Halma plc (LSE:HLMA), the UK-based group of safety, environmental, and healthcare technology companies, reported its financial results for the year ended 31 March 2025, delivering record revenue and profit growth across all operating sectors and geographies.

The company’s total revenue increased by 11% YoY, with organic growth contributing 9% YoY. Adjusted earnings before interest and tax (EBIT) rose by 15% YoY, including 13% YoY organic growth, with the adjusted EBIT margin improving by 80 basis points to 21.6% YoY. Statutory profit before interest and taxation rose by 12% YoY.

The company reported growth in each of its business sectors. The Safety division posted revenue growth of 9.5% YoY and adjusted profit growth of 13.7% YoY, with consistent performance across subsectors and regions. The Environmental & Analysis segment led the group with 18% YoY revenue growth, largely driven by strong photonics demand, and a 25.4% YoY increase in adjusted profit. The Healthcare segment experienced modest revenue growth of 3.2% YoY, with a second-half recovery supporting a 4% YoY rise in adjusted profit.
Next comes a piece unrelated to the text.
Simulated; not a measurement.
{"material": "amorphous Al₆₁Zr₃₁Hf₈ oxide", "nominal_atomic_percent": {"Al": 22.63, "Hf": 2.97, "O": 62.89, "Zr": 11.5}, "how_its_cells_were_made": "The learned potential PET-MAD-S 1.6 cooled 6 melts of about 98 atoms (starting temperature 3300 to 4200 K) at 73 to 92 K/ps, with its pressure corrected to DFT's, to 45% of their starting temperature, and then to 300 K in a few ps. VASP, in r²SCAN+rVV10 without spin, then relaxed each glass's atoms and volume at 0 K. Springs kept the hot anions from pairing. So fast a quench leaves more disorder than a real glass has, and the composition may really crystallise or unmix.", "cell": "Number 3 of 6. One cell's values scatter about the glass's.", "atoms_in_the_cell": {"Al": 22, "Hf": 3, "O": 63, "Zr": 12}, "structure": {"method": "A learned potential's quench, last relaxed in r²SCAN+rVV10 by our DFT code.", "cubic_cell_side_angstrom": 10.493, "positions_angstrom": {"Al": [[0.88, 0.02, 0.64], [7.3, 10.13, 7.65], [1.47, 3.12, 0.7], [2.03, 5.86, 10.29], [7.28, 1.56, 9.61], [3.22, 0.37, 6.41], [10.1, 0.96, 8.25], [8.38, 8.27, 5.86], [4.55, 3.04, 5.08], [0.53, 9.33, 6.01], [9.74, 3.8, 9.36], [2.79, 1.1, 9.05], [1.5, 6.87, 7.19], [9.55, 1.75, 2.32], [0.5, 8.42, 9.25], [4.44, 6.78, 8.2], [7.15, 2.94, 5.35], [10.0, 1.59, 5.4], [6.45, 1.53, 2.6], [0.88, 3.72, 3.74], [3.41, 0.69, 3.25], [4.71, 9.76, 9.44]], "Hf": [[7.54, 3.96, 0.95], [4.64, 2.46, 0.43], [8.9, 9.44, 3.03]], "O": [[0.88, 5.19, 6.95], [7.53, 4.64, 5.09], [3.57, 2.81, 9.04], [8.05, 2.66, 2.46], [4.6, 9.79, 5.95], [8.35, 0.88, 8.31], [6.54, 1.6, 0.79], [6.19, 0.12, 8.92], [10.1, 7.86, 2.59], [5.41, 6.73, 2.38], [10.36, 0.39, 6.6], [8.69, 2.58, 10.21], [3.95, 0.68, 10.33], [5.94, 5.84, 7.71], [3.49, 1.56, 4.83], [4.58, 1.62, 2.32], [8.84, 4.75, 8.12], [7.36, 10.04, 5.88], [0.68, 2.9, 5.25], [7.85, 8.46, 7.62], [3.54, 3.85, 6.43], [2.22, 1.56, 7.37], [7.16, 6.09, 10.23], [4.93, 4.62, 4.08], [4.13, 9.54, 3.43], [9.45, 7.46, 9.65], [2.11, 9.81, 5.47], [8.77, 6.57, 6.31], [9.72, 8.96, 4.93], [5.54, 4.17, 1.35], [3.28, 7.24, 6.97], [6.11, 2.16, 4.23], [9.61, 0.88, 3.86], [7.83, 8.3, 1.4], [3.41, 6.57, 0.76], [0.2, 10.22, 9.35], [0.03, 2.69, 8.17], [1.53, 6.94, 9.03], [1.15, 4.24, 9.81], [2.12, 0.03, 2.16], [5.29, 7.46, 4.93], [9.3, 4.79, 0.31], [0.46, 8.34, 7.43], [2.85, 7.31, 3.21], [1.51, 8.84, 0.36], [4.8, 9.09, 0.75], [8.72, 2.63, 5.96], [2.21, 4.78, 3.43], [7.58, 7.99, 4.21], [0.47, 2.86, 2.2], [0.87, 6.11, 1.29], [1.52, 1.55, 10.4], [10.22, 5.05, 4.12], [3.05, 3.66, 1.16], [6.21, 3.08, 9.41], [9.79, 0.2, 1.49], [7.05, 10.39, 3.02], [3.41, 10.12, 8.2], [3.57, 5.32, 8.82], [7.84, 5.59, 2.32], [5.82, 2.91, 6.49], [1.39, 7.29, 5.32], [5.24, 8.01, 9.14]], "Zr": [[3.1, 8.64, 1.64], [3.93, 5.19, 2.32], [7.92, 6.55, 8.35], [0.93, 6.56, 3.44], [9.26, 6.68, 1.02], [5.05, 4.0, 8.01], [5.98, 9.42, 4.53], [1.97, 3.58, 7.68], [9.49, 4.65, 6.08], [6.12, 7.54, 0.72], [3.35, 8.13, 5.12], [6.61, 6.05, 3.97]]}}, "density": {"method": "The volume that VASP's r²SCAN+rVV10 gave after the learned potential's quench.", "known_error": "It was 4% from the measured density (root mean square) in 45 oxide glasses and dense films.", "g_per_cm3": 4.64}, "thermal_conductivity": {"method": "Calculated by the harmonic theory of Allen and Feldman, in r²SCAN+rVV10 without spin, by our plane-wave PAW DFT code. That relaxed the cell's atoms again at its volume, to 0.003 eV/Å, and found its force constants by perturbation theory, at 500 eV and Γ. They were interpolated to 4×4×4 wavevectors, with the long-ranged forces of the Born charges. A mode's diffusivity sums its couplings to the others by the heat flux, and we gave that sum's delta function a Gaussian's standard deviation of 1.4 meV, which is four spacings of the lower half of the modes. The modes have Bose–Einstein statistics, and the structure is frozen at every temperature. Anharmonicity, the long free paths of sound waves, any electrons' heat and a film's interfaces are left out.", "known_error": "It usually reads low, and it failed its check on films. For about 55 bulk oxide glasses at room temperature, it gave a median 0.8 of the measured value, and 0.65 to 1.1 for eight in ten. About a quarter of those were measured as diffusivities, which we multiplied by our own heat capacities. For 19 oxide and nitride films the median was 0.8 too, but that range was 0.5 to 1.6, and it predicted the changes between one laboratory's films no better than assuming none. In–Zn and In–Ga–Zn oxides read 0.45 to 0.75, and no oxide of Hf or Zr could be checked. Other temperatures are nearly unchecked, and the cold values can be much lower still, as Si₃N₄'s was at 100 K.", "at_300_k_w_per_m_k": 1.08, "along_x_y_and_z_at_300_k_w_per_m_k": [1.13, 1.07, 1.06], "by_temperature_w_per_m_k": {"100 K": 0.434, "150 K": 0.67, "200 K": 0.852, "250 K": 0.987, "300 K": 1.08, "400 K": 1.21, "500 K": 1.28, "600 K": 1.32}}, "dielectric_response": {"method": "Perturbation theory in r²SCAN+rVV10 by our DFT code, on a shifted 2×2×2 mesh, with the ions' part from the harmonic modes at Γ. One soft mode can dominate that part in a cell.", "known_error": "These weren't themselves checked against measurements. In 356 oxide cells both constants were a median 2% above those of a method in VASP, whose static constant erred by about 25% against measured oxides. That one was 1.6 to 1.8 times too high for five of nine films with much La or Zr, and only 0.4 to 0.6 of the four highest measured constants, those of Nb₂O₅, SrTa₂O₆, LaLuO₃ and a bismuth borate.", "electronic_dielectric_constant": 3.61, "static_dielectric_constant": 13.4, "mean_born_charges_e": {"Al": 2.94, "Hf": 4.78, "O": -2.15, "Zr": 4.71}}, "run_times": ["r²SCAN+rVV10 relaxation, perturbation theory with a field and Allen–Feldman sums in our DFT code (100 atoms): 503 s on 16 vCPUs (AMD EPYC)."]}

Halma saw revenue growth across all regions, including double-digit increases in the United States and Asia Pacific. The return on total invested capital (ROTIC) increased to 15.0% YoY, up from 14.4% YoY the previous year, and above the company’s long-term target of 12% YoY and its weighted average cost of capital of 9.8% YoY.
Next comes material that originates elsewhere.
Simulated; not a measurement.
{"formula": "C17H16N4", "space_group": "Pc", "property": "refractive index and optical absorption", "method": {"name": "r²SCAN+rVV10 by independent particles, moved to HSE06's gap, without excitons, local fields, phonons or spin–orbit coupling", "program": "dft", "known_error": "In our tests on three crystals of molecules or rare-gas atoms the refractive index was 6 to 9% too high, partly because their relaxed cells are denser than the measured ones."}, "notes": ["Local fields, which are strong in a molecule or a molecular ion, would lower the index most along its bonds, and can halve the birefringence.", "The onsets rest on HSE06's gap, which is too narrow in such crystals, and leave out excitons, which lower a real edge and so take back much of that error, or reverse it. In our two tests, that gap lay 0.3 and 0.4 eV above the measured edge of absorption.", "Coordinates of k are in the reciprocal axes of the conventional cell."], "caution": "The crystal's structure or ground state is in some doubt; see the notes after the results.", "structure": {"cell": {"a": 6.778, "b": 14.115, "c": 8.426, "beta": 121.77}, "sites": [["C", "2a", 0, 0.0014, 0], ["C", "2a", 0.014, 0.3439, 0.5289], ["C", "2a", 0.0442, 0.1711, 0.535], ["C", "2a", 0.0626, 0.0917, 0.0668], ["C", "2a", 0.1309, 0.0785, 0.6055], ["C", "2a", 0.1912, 0.281, 0.223], ["C", "2a", 0.2149, 0.4132, 0.5944], ["C", "2a", 0.2158, 0.2645, 0.8289], ["C", "2a", 0.2625, 0.1082, 0.2451], ["C", "2a", 0.3204, 0.201, 0.3226], ["C", "2a", 0.3419, 0.061, 0.7764], ["C", "2a", 0.3519, 0.4261, 0.8057], ["C", "2a", 0.4035, 0.0293, 0.3441], ["C", "2a", 0.4243, 0.33, 0.903], ["C", "2a", 0.5118, 0.2153, 0.5037], ["C", "2a", 0.5613, 0.49, 0.8699], ["C", "2a", 0.8632, 0.1744, 0.3416], ["H", "2a", 0.0844, 0.2972, 0.8497], ["H", "2a", 0.1419, 0.4811, 0.5265], ["H", "2a", 0.2591, 0.196, 0.8972], ["H", "2a", 0.235, 0.4596, 0.8422], ["H", "2a", 0.3299, 0.3884, 0.5483], ["H", "2a", 0.4604, 0.1181, 0.8539], ["H", "2a", 0.4994, 0.3384, 0.0531], ["H", "2a", 0.5081, 0.4408, 0.302], ["H", "2a", 0.5576, 0.2977, 0.8844], ["H", "2a", 0.5645, 0.0406, 0.4763], ["H", "2a", 0.6545, 0.5002, 1.0211], ["H", "2a", 0.6834, 0.4579, 0.8379], ["H", "2a", 0.8432, 0.0089, 0.3648], ["H", "2a", 0.8898, 0.3707, 0.5638], ["H", "2a", 0.9248, 0.333, 0.3786], ["H", "2a", 0.955, 0.1506, 0.9837], ["N", "2a", 0.0829, 0.3471, 0.1407], ["N", "2a", 0.0998, 0.253, 0.6259], ["N", "2a", 0.6694, 0.2239, 0.6557], ["N", "2a", 0.7128, 0.1697, 0.1874]], "relaxed_in": "r²SCAN+rVV10", "starting_structure": "a measured one from the Crystallography Open Database"}, "values": {"refractive_index_at_long_wavelengths": 2.11, "electronic_permittivity": 4.46, "refractive_index_at_589_nm": 3.62, "refractive_index_at_589_nm_by_polarisation": {"along b": 5.94, "at 4° from c": 1.11, "nearly perpendicular to the bc plane": 2.18}, "birefringence_at_long_wavelengths": 0.968, "birefringence_at_589_nm": 4.833, "abbe_number": null, "onset_of_direct_absorption_at_1_per_μm_eV": 1.86, "onset_above_band_gap_eV": 0.07, "onset_of_direct_absorption_at_10_per_μm_eV": 1.96, "direct_absorption_at_589_nm_per_μm": 89, "efficiency_of_an_ideal_solar_cell_0.5_μm_thick_by_direct_absorption_percent": 16.8}, "ground_state": {"method": "r²SCAN+rVV10", "program": "dft", "energy_above_hull_meV_per_atom": 239, "magnetic_order": "none"}, "notes_on_the_results": {"notes": ["Every transition is moved up by 0.47 eV, which makes the least direct gap 1.86 eV, as in HSE06. The band gap in HSE06 is 1.80 eV, and without phonons nothing is absorbed between the two.", "The transition across r²SCAN+rVV10's least direct gap, at the zone-boundary point k = (0, 0.5, 0), is weak: its Kane energy 2|p|²/m is 0.20 eV, as a mean over polarisations. No transition at that point up to 3.0 eV higher has a mean Kane energy of 1 eV. But absorption is strong just above that gap, so the transition across the least direct gap doesn't describe the edge.", "The polarisations' onsets lie close together: their spread, from where one reaches 1 per μm to where all do, is 0.06 eV.", "Up to 9 eV, the mean ε₂, smoothed by 0.1 eV, has 6 peaks, of which the lowest in energy and the most prominent are 16 at 2.1 eV, 1.5 at 4.0 eV, 3.6 at 5.7 eV and 2.0 at 8.3 eV.", "Light of 589 nm lies above the direct gap, so the index there is the real part of a complex one, which we haven't tested and which can change fast with the wavelength. The mean index doesn't rise from 656 nm to 486, where it is 3.64 and 0.56, so it has no Abbe number.", "Sunlight (AM1.5G) offers 19.7 mA/cm² above the band gap of 1.80 eV, of which a film 500 nm thick on a mirror, with no reflection at its front, absorbs 12.2 by direct transitions. With only the radiative loss of a perfect absorber with that gap, a film's efficiency would be 16.8%.", "The remaining notes are on the crystal's structure and ground state.", "In our tests on crystals of molecules, so narrow a gap in r²SCAN+rVV10 was typically 25 to 40% narrower than HSE06's, which may itself be too narrow."]}, "run_times": {"this_property": ["HSE06 single point with band energies (74 atoms, 18 k-points, bands at 6 k-points): 1.7 min on 32 vCPUs (Intel Xeon).", "r²SCAN+rVV10 single point with independent-particle optics (74 atoms, 24 k-points, 12-point k-mesh for the optics, 275 bands, k·p interpolation between the k-points): 39 s on 16 vCPUs (AMD EPYC).", "r²SCAN+rVV10 single point with independent-particle optics (74 atoms, 24 k-points, 1 k-point for the optics, 88 empty bands): 83 s on 16 vCPUs (Intel Xeon).", "Together these used 87 vCPU-minutes."]}}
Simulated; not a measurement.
{"formula": "ThOSe", "space_group": "P4/nmm", "property": "point defect", "of": {"defect": "interstitial H"}, "method": {"name": "DD-RSH-CAM supercell at one k-point, with the atoms held where r²SCAN left them after a search in PBEsol, and corrected for its size", "program": "VASP 6.6.1, with our DFT code for the band gap and the permittivities, and pydefect 0.10.1 for the correction", "known_error": "Hydrogen's levels were 0.13 eV from measured ones on average in eight semiconductors."}, "notes": ["Charges from +1 to −1 were calculated, in a supercell of 48 atoms whose images lie 10.7 Å apart. There, at one mean-value k-point, away from Γ, VASP relaxed eleven defect structures with PBEsol, and then, with r²SCAN, the best at each charge that the defect held. A relaxation stops, often at its first step in the second functional, once it is predicted to gain under 4 meV more in the first or 8 meV in the second, and that gain is counted. One that runs out of steps may have up to 50 meV left. The size correction (after Kumagai and Oba) uses a static permittivity of 22 to 26 by axis.", "Only its likeliest places were calculated, so a lower one may have been missed. Only the nearest neighbours are listed, so longer bonds may be left out.", "The remaining notes are on the crystal's structure and ground state.", "The gap in r²SCAN is typically 20 to 30% too narrow, by our tests.", "With spin–orbit coupling a gap in r²SCAN is usually too narrow, so it needn't be nearer the real one than the gap without."], "caution": "Some of these results are doubtful; see the notes after them.", "values": {"host_band_gap_eV": 1.77, "stable_charges": [1, -1], "transition_levels": [{"charges": "+1/-1", "above_valence_band_eV": 1.47, "below_conduction_band_eV": 0.3}]}, "structure": {"origin_choice": 2, "cell": {"a": 4.038, "c": 7.071}, "sites": [["Th", "2c", 0.25, 0.25, 0.1876], ["O", "2a", 0.75, 0.25, 0], ["Se", "2c", 0.25, 0.25, 0.6384]], "relaxed_in": "r²SCAN", "starting_structure": "a measured one from the Crystallography Open Database"}, "ground_state": {"method": "r²SCAN", "program": "our DFT code", "energy_above_hull_meV_per_atom": 0, "magnetic_order": "none"}, "notes_on_the_results": {"notes": ["VASP then ran DD-RSH-CAM on three of the defect's structures and on the perfect cell, with the atoms held. Those are the states that were stable in r²SCAN or might become so, and the hybrid hasn't tested any other charge. The valence-band top is the perfect cell's highest level, moved by r²SCAN's step from its k-point to the true top, and the gap of 1.8 eV is DD-RSH-CAM's by our DFT code. These values leave out spin–orbit coupling, which narrows the ground state's gap by 0.20 eV. DD-RSH-CAM's share of exact exchange falls from 100% at short range to 13% at long range, which is the inverse of the crystal's electronic permittivity, and is half way between at 0.3 Å. Where a band edge is made of f levels, DD-RSH-CAM's gap can be far too wide. In our tests of CeO₂ and ThO₂, whose f shells are empty, it is 5.0 and 7.3 eV, where HSE06 gives 3.6 and 6.1.", "As the Fermi level rises through the gap, the defect's charge goes from +1 to −1. (+1/−1) lies 1.47 eV above the valence-band top and 0.30 eV below the conduction-band bottom. It takes more than one electron at once (negative U), and there the charge 0 lies 0.29 eV higher by a hydrogen-like estimate.", "Counting from the valence-band top, the study from r²SCAN's energies, in HSE06's gap of 1.6 eV, has (+1/−1) at 1.22 eV. That puts (+1/−1) 0.39 eV below HSE06's conduction-band bottom.", "At a charge of +1, it has 1 Se at 1.54 Å. At a charge of −1, it has 2 Th at 2.10 to 2.14 Å, 2 Se at 2.29 Å and 1 O at 2.35 Å.", "Much of the conduction-band bottom lies on Th, whose 5f levels r²SCAN misplaces, so the defect's levels are less sure than usual."]}, "run_times": {"this_property": ["Our DFT code, r²SCAN DFPT permittivity and Born charges with their ground state (6 atoms, 192 k-points, further k-points of its own for the field's response): 30 s on 4 vCPUs (AMD EPYC).", "Our DFT code, RPA@r²SCAN dielectric matrix at one q-point with its ground state (6 atoms, 4 k-points, 1,035 empty bands, 150 eV screening cutoff): 7 s on 16 vCPUs (AMD EPYC).", "Our DFT code, DD-RSH-CAM single point (6 atoms, 128 k-points): 18 s on 16 vCPUs (AMD EPYC).", "Our DFT code, r²SCAN single point (6 atoms, 72 k-points): 6 s on 4 vCPUs (AMD EPYC).", "Our DFT code, HSE06 single point (6 atoms, 128 k-points): 35 s on 16 vCPUs (AMD EPYC).", "Our DFT code, r²SCAN single point with band energies (6 atoms, 144 k-points, bands at 4 k-points): 7 s on 4 vCPUs (AMD EPYC).", "Our DFT code, r²SCAN DFPT Γ-point phonons, permittivity and Born charges with their ground state (6 atoms, 192 k-points, further k-points of its own for the field's response): 34 s on 16 vCPUs (AMD EPYC).", "pydefect, finite-size charge corrections, 13 runs: 2 to 3 s each on 4 vCPUs, summing to 31 s.", "Its runs, timed or not, include those on the perfect crystal, and the semilocal search for the defect's structures."]}}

Cash conversion rate of the company stood at 112% YoY, significantly above the 90% target. Research and development spending grew to GBP 108.4 million, equivalent to 4.8% YoY of revenue. Halma completed seven acquisitions during the year, with a combined maximum consideration of GBP 157 million, and reported a healthy pipeline of further acquisition opportunities. Net debt to EBITDA fell to 0.97x, compared to 1.35x in the prior year, remaining well within the company's target range.

The Board has proposed a final dividend of 14.12 pence per share, an increase from 13.20 pence per share in FY2024. With the previously paid interim dividend of 9.00 pence, the total dividend for FY2025 is 23.12 pence per share, up 7% YoY from the previous year. The final dividend is subject to shareholder approval at the Annual General Meeting on 24 July 2025 and is scheduled to be paid on 15 August 2025 to shareholders on the register as of 11 July 2025.
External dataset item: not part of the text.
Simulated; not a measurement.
{"formula": "BaSrCu2Se2F2", "space_group": "P4mm", "property": "point defect", "of": {"defect": "Mg on Cu's site"}, "method": {"name": "HSE06 supercell at one k-point, with the atoms held where r²SCAN left them after a search in PBEsol, and corrected for its size", "program": "VASP 6.6.1, with our DFT code for the band gap and the permittivities, and pydefect 0.10.1 for the correction"}, "notes": ["Charges from +1 to −1 were calculated, in a supercell of 64 atoms whose images lie 11.7 Å apart. There, at one mean-value k-point, away from Γ, VASP relaxed nine defect structures with PBEsol, and then, with r²SCAN, the best at each charge that the defect held. A relaxation stops, often at its first step in the second functional, once it is predicted to gain under 4 meV more in the first or 8 meV in the second, and that gain is counted. One that runs out of steps may have up to 50 meV left. The size correction (after Kumagai and Oba) uses a static permittivity of 11.9 to 13.1 by axis.", "This Mg has its usual valence at a charge of +1, so at −1 the last electrons may be trapped on the host's atoms beside it, or lie in its own 3s shell. Only the nearest neighbours are listed, so longer bonds may be left out.", "The remaining notes are on the crystal's structure and ground state.", "r²SCAN puts Cu's and Ag's filled d levels too high, so such a compound's gap is typically 0.6 to 1.1 eV too narrow, and can close."], "caution": "Some of these results are doubtful; see the notes after them.", "values": {"host_band_gap_eV": 2.53, "stable_charges": null, "transition_levels": [{"charges": "+1/-1", "above_valence_band_eV": null, "below_conduction_band_eV": null}]}, "structure": {"cell": {"a": 4.134, "c": 9.022}, "sites": [["Ba", "1a", 0, 0, 0], ["Sr", "1b", 0.5, 0.5, 0.3323], ["Cu", "2c", 0.5, 0, 0.659], ["Se", "1a", 0, 0, 0.501], ["Se", "1b", 0.5, 0.5, 0.8199], ["F", "2c", 0.5, 0, 0.1803]], "relaxed_in": "r²SCAN", "starting_structure": "a calculated one from the Open Quantum Materials Database"}, "ground_state": {"method": "r²SCAN", "program": "our DFT code", "energy_above_hull_meV_per_atom": 6, "magnetic_order": "none"}, "notes_on_the_results": {"notes": ["VASP then ran HSE06 on two of the defect's structures and on the perfect cell, with the atoms held. Those are the states that were stable in r²SCAN or might become so, and the hybrid hasn't tested any other charge. The valence-band top is the perfect cell's highest level, moved by r²SCAN's step from its k-point to the true top, and the gap of 2.5 eV is HSE06's by our DFT code.", "As the Fermi level rises through the gap, the defect's charge seems to go from +1 to −1. (+1/−1) isn't settled: at a charge of 0, the search for a trapped electron found only one that has at most a quarter of its orbital on any one atom, and whose depth this method can't give. Such a carrier can still be a small polaron that one atom shares with its neighbours. By r²SCAN or r²SCAN+rVV10, with the self-interaction taken out, most that we examined had over two thirds of their orbital on seven atoms. Whatever that state's energy, the charges +1 and −1 cross 2.41 eV above the valence-band top and 0.12 eV below the conduction-band bottom, so the donor level is at least that deep. The charge of −1 may not be stable at all, since the state at a charge of 0 may lie lower.", "Counting from the valence-band top, the study from r²SCAN's energies, in the same gap, has (+1/−1) unsettled at 2.30 eV.", "At a charge of +1, it has 4 Se at 2.53 Å and 4 Cu at 3.02 Å, where Cu had 4 Se at 2.52 Å and 4 Cu at 2.92 Å. At a charge of −1, it has 5 Cu at 2.60 to 3.45 Å, 4 Se at 2.63 to 2.78 Å and 1 Sr at 3.46 Å, where Cu had 4 Se at 2.52 Å, 4 Cu at 2.92 Å and 1 Sr at 3.60 Å, and lies 0.5 Å off the site, and one Cu atom has moved 1.2 Å towards the defect's site.", "At a charge of −1 the extra electrons spread widely from each of the search's usual starting structures that settled in PBEsol, whose conduction band lies too low. So three distorted starting structures were relaxed again at a k-point where that band lies 0.39 eV higher. The lowest structure that kept those electrons localised was relaxed in r²SCAN at the usual k-point, and kept them there too.", "HSE06 often makes so wide a gap too narrow, by a few tenths of an eV or, in the widest, by over 2 eV, so levels may lie further from one edge or both than is given, and one just inside the true gap may be missed."], "on_the_method": {"known_error": "Twenty donors' levels were 0.13 eV from measured ones on average, but the eight deeper than 0.1 eV were 0.3 off and the worst 1.2."}}, "run_times": {"this_property": ["Our DFT code, r²SCAN single point (8 atoms, 64 k-points): 7 s on 4 vCPUs (Intel Xeon).", "Our DFT code, HSE06 single point (8 atoms, 64 k-points): 15 s on 16 vCPUs (AMD EPYC).", "Our DFT code, r²SCAN single point with band energies (8 atoms, 128 k-points, bands at 4 k-points): 12 s on 4 vCPUs (Intel Xeon).", "Our DFT code, r²SCAN DFPT Γ-point phonons, permittivity and Born charges with their ground state (8 atoms, 100 k-points, further k-points of its own for the field's response): 36 s on 16 vCPUs (AMD EPYC).", "pydefect, finite-size charge corrections, 15 runs: 1 to 4 s each on 4 vCPUs, summing to 30 s.", "Its runs, timed or not, include those on the perfect crystal, and the semilocal search for the defect's structures."]}}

Halma also confirmed the continuation of its Dividend Reinvestment Plan (DRIP), allowing shareholders to elect to reinvest their dividend proceeds in company shares. Election forms must be submitted by 25 July 2025.

Looking ahead to FY2026, Halma has started the financial year with a positive order book and order intake ahead of both revenue and the prior year. The company expects organic constant currency revenue growth in the upper single-digit percentage range, supported by anticipated continued momentum in the photonics segment of the Environmental & Analysis sector. Adjusted EBIT margins are forecast to be modestly above the mid-point of the 19–23% target range.

Halma shares were trading 7.88% higher at GBX 3,258.00 as of 12 June 2025.